Education

A World-Class, Not Third-World, Educational System

Endorsed by the Arizona Education Association

The easiest and smartest investment we can make is in our kids. We have used education as a punching bag for too long and we shortchange and shorten our future as a result of our short-sightedness. Instead of aiming for the top in education, Republican policies have focused on reaching the floor. States with smart students and able workers attract high-paying jobs, not those ranked 48, 49 or 50. Recent school assessment scores tell us that 74% of Arizona’s Fourth graders are below proficient in reading and 69% of Eighth graders are below proficient in math. If the Republicans are so good at education policy, how can they explain these grades? The simple reality is they can’t explain it, other than they don’t want your children to compete in a global economy.  We need new a new direction for education at the Capitol and I’m ready to step up and go to bat for Arizona’s kids, their parents and our state’s future.

Here are a few ideas:

  1. We should extend the one penny sales tax until such time as the regular budget can make up for the lost dollars (e.g., establish a sunset), or make it permanent if more traditional and responsible approaches aren’t possible.
  2. Stop allowing opponents of improved education investment from distorting or misusing statistics to falsely claim and justify policies or programs that harm Arizona’s educational system. The costs of diesel fuel for school buses is not a component of per-pupil education spending.
  3. Make a public pronouncement that excellence in education is one of the top priorities in Arizona and we will no longer accept near-bottom rankings in any education achievement or funding category. There used to be a time when states competed for above average. Arizona competes for the floor.
  4. Put traditional and charter schools on level playing fields when it comes to choice of finance formula, teacher and administrative staffing requirements/criteria and capital.
  5. Examine how to enhance R&D, commercialization of R&D products, intellectual property ownership and entrepreneurship at our colleges and universities.
  6. Enhance programs that help place Arizona graduates in Arizona jobs upon graduation.
  7. Ensure that funds transfers from mature “Uniform Gift To Minor” (UGTM) and similar trust or investment accounts to the state’s 529 College Savings Plan are not subject to income taxes.

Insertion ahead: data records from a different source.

Machine-learning estimates for possibly hypothetical materials (not calculations)

compound, symmetry, case, method, remark, result
tetragonal Ag₂Zn₉Ga intermetallic, P4/mmm, (221) surface, ML-DFT (r2SCAN), -, H adsorption energy (r2SCAN) 0.23 eV
AcCr(PO4)2, P-3, -, ML-r2SCAN+U, -, electron effective mass 14.0 m_0
tetragonal Tl₂CoF₄ (thallium cobalt fluoride), I4/mmm, -, ML-DFT (r2SCAN), -, predicted energy gap 1.62 eV
orthorhombic Na₂NH, Pnma, (100) surface, ML-DFT (r2SCAN), -, ionization potential 2.53 eV
monoclinic Sm₂Y₄TiSn₂O₁₅, C2/c, (310) surface, ML-DFT (r2SCAN), 4f levels left out, ionization potential 6.10 eV
orthorhombic CaMgGe (calcium magnesium germanide), Pnma, "Ca-site Tm, under the most favorable growth conditions for the defect", ML-r2SCAN with HSE06 band edges, further charges may be stable, formation energy ΔE_f with the Fermi level at the center of the bandgap 0.34 eV
Pb(111) on a β-silicon nitride-structured Si₃N₄(101̄0) substrate, -, -, ML-r2SCAN+rVV10 with HSE06 band edges, -, n-type Schottky barrier height 3.60 eV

Performance-based/Merit Pay for Teachers

While performance-based pay sounds good, there are studies from Education Week and the Rand Corporation that show bonuses have had little or no effect on teacher, student or school performance and, when state education budgets are tight, the program’s funding gets slashed further diminishing its effectiveness. Many states are rethinking their use of merit-pay in light of the fiscal reality that some legislators don’t apparently like paying teachers competitive wages in the first place. It is important to have the discussion, but it must be done in an open and transparent manner.

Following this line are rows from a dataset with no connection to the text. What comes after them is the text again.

ML-r²SCAN+rVV10 predicts that Ba5P2OS [Cmc21] has a Young's modulus of elasticity of 42.7 GPa.
ML-r²SCAN predicts that Sc3InGe2 [P4/mmm] has a largest intraband plasma frequency of 4.41 eV.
Estimates, from a fitted model

Columns: ML-estimated C33 [GPa]; ML-estimated Debye temperature Θ_D [kelvin]; ML-estimated volume per atom [Å³ per atom]; ML-estimated Young modulus [GPa]; ML-estimated thermal conductivity [W/m·K]
F2 | 11.0, 157, 15.2, 8.9, 2.33
LiNdF$_4$ | 154, 373, 12.5, 88, 4.09
LuP0.92V0.08O4 | 329, 471, 11.8, 174, 7.1
FeSeO$_2$ (No. 166) | 166, 329, 14.0, 90, 4.43
Ti$_{0.2}$Nb$_{0.8}$B$_{1.97}$ | 440, 895, 8.9, 553, 77
BaBrCl | 50, 197, 31, 36.4, 1.05
Be$_6$GeC$_4$ | 384, 1014, 8.2, 329, 20.6
GdBaO$_3$ | 194, 332, 16.7, 126, 9.6
SeO$_{0.05}$C$_{5.95}$ | 31.0, 363, 13.3, 52, 18.2
Hg0.6Tl0.4Cl (I4/mmm) | 54, 115, 29, 20.4, 0.349
GeRuO$_3$ | 289, 512, 10.3, 214, 11.4
LuSbO$_4$ | 286, 407, 12.2, 185, 5.2
SbN$_6$ | 29.7, 205, 16.2, 22.2, 3.34
Eu$_4$Ir$_{0.95}$Pt$_{0.05}$ | 44.6, 126, 37, 31.7, 1.06
YbPd$_2$ (No. 194) | 180, 211, 17.7, 106, 20.7
NW$_2$ | 597, 405, 11.9, 385, 28.5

# Approximate values from a learned model for known or invented materials (not first-principles results)

ML-DFT-r2SCAN gives Th₂ZrMnS₂ (P6₃/mcm, hexagonal) a modulus of elasticity in shear of 52 GPa. ML-DFT-r2SCAN gives amorphous Zr₆₃Ba₇N₃₀ (remark: a learned potential made the glass) a formation energy of -0.91 eV per atom. ML-r2SCAN+rVV10 gives Fd3̄m LuIr₂ (100) grown on P4₁2₁2 MgAs₄ (100), fit 3 (remark: this method failed a lab check) a work of separation (WoS) of 2.51 J m⁻². ML-DFT-r2SCAN predicts that amorphous Co89Fe11 (remark: a learned potential made the glass; the modulus is about 15% above a fully relaxed glass's) has a Young's modulus E of 160 GPa. ML-r2SCAN+rVV10 gives P-3m1 La2O3(0001) on Cmc21 Cs2S3(110) (remark: this method failed a lab check) a work of separation (WoS) of 0.31 J m⁻². ML-DFT-r2SCAN predicts that amorphous Fe₅₅B₂₃P₂₂ (remark: a learned potential made the glass) has a mass density (ρ) of 6.36 g/cc. ML-DFT-r2SCAN gives GaO(OH) (R3m, rhombohedral) an effective mass (holes) of 2.80 m0. ML-r2SCAN+D4 gives Ag₄Sn₂Te₅ (R3̄m, rhombohedral) an estimated band-gap energy of 0.00 eV. ML-r2SCAN+rVV10 with HSE06 band edges gives an I4/mmm Gd₂BiO₂ (103)/P2₁2₁2₁ BaGeO₃ (001) stack (remark: this method failed a lab check; 4f levels left out) a φBn of 0.61 eV. ML-r2SCAN0 gives C₅H₁₂N₂O₃ (P2/c, monoclinic) (remark: without LO-TO splitting) an ω_max(Γ) of 3377 cm⁻¹. ML-DFT-r2SCAN predicts that ScB3 (R-3m) has a modulus of elasticity in shear of 134 GPa. ML-DFT-HSE06 gives Li₂LuHfN₃ (R3m, rhombohedral) an estimated band-gap energy of 2.48 eV.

I support treating teachers like the skilled professionals they are and pay them accordingly. Just as in the private sector, the hard part is agreeing on what pay package best motivates them. If teachers and administrators don’t understand or accept the program, there is little chance it could ever be successful. But right now the jury is still out on whether merit pay is the best model, especially during tough economic times.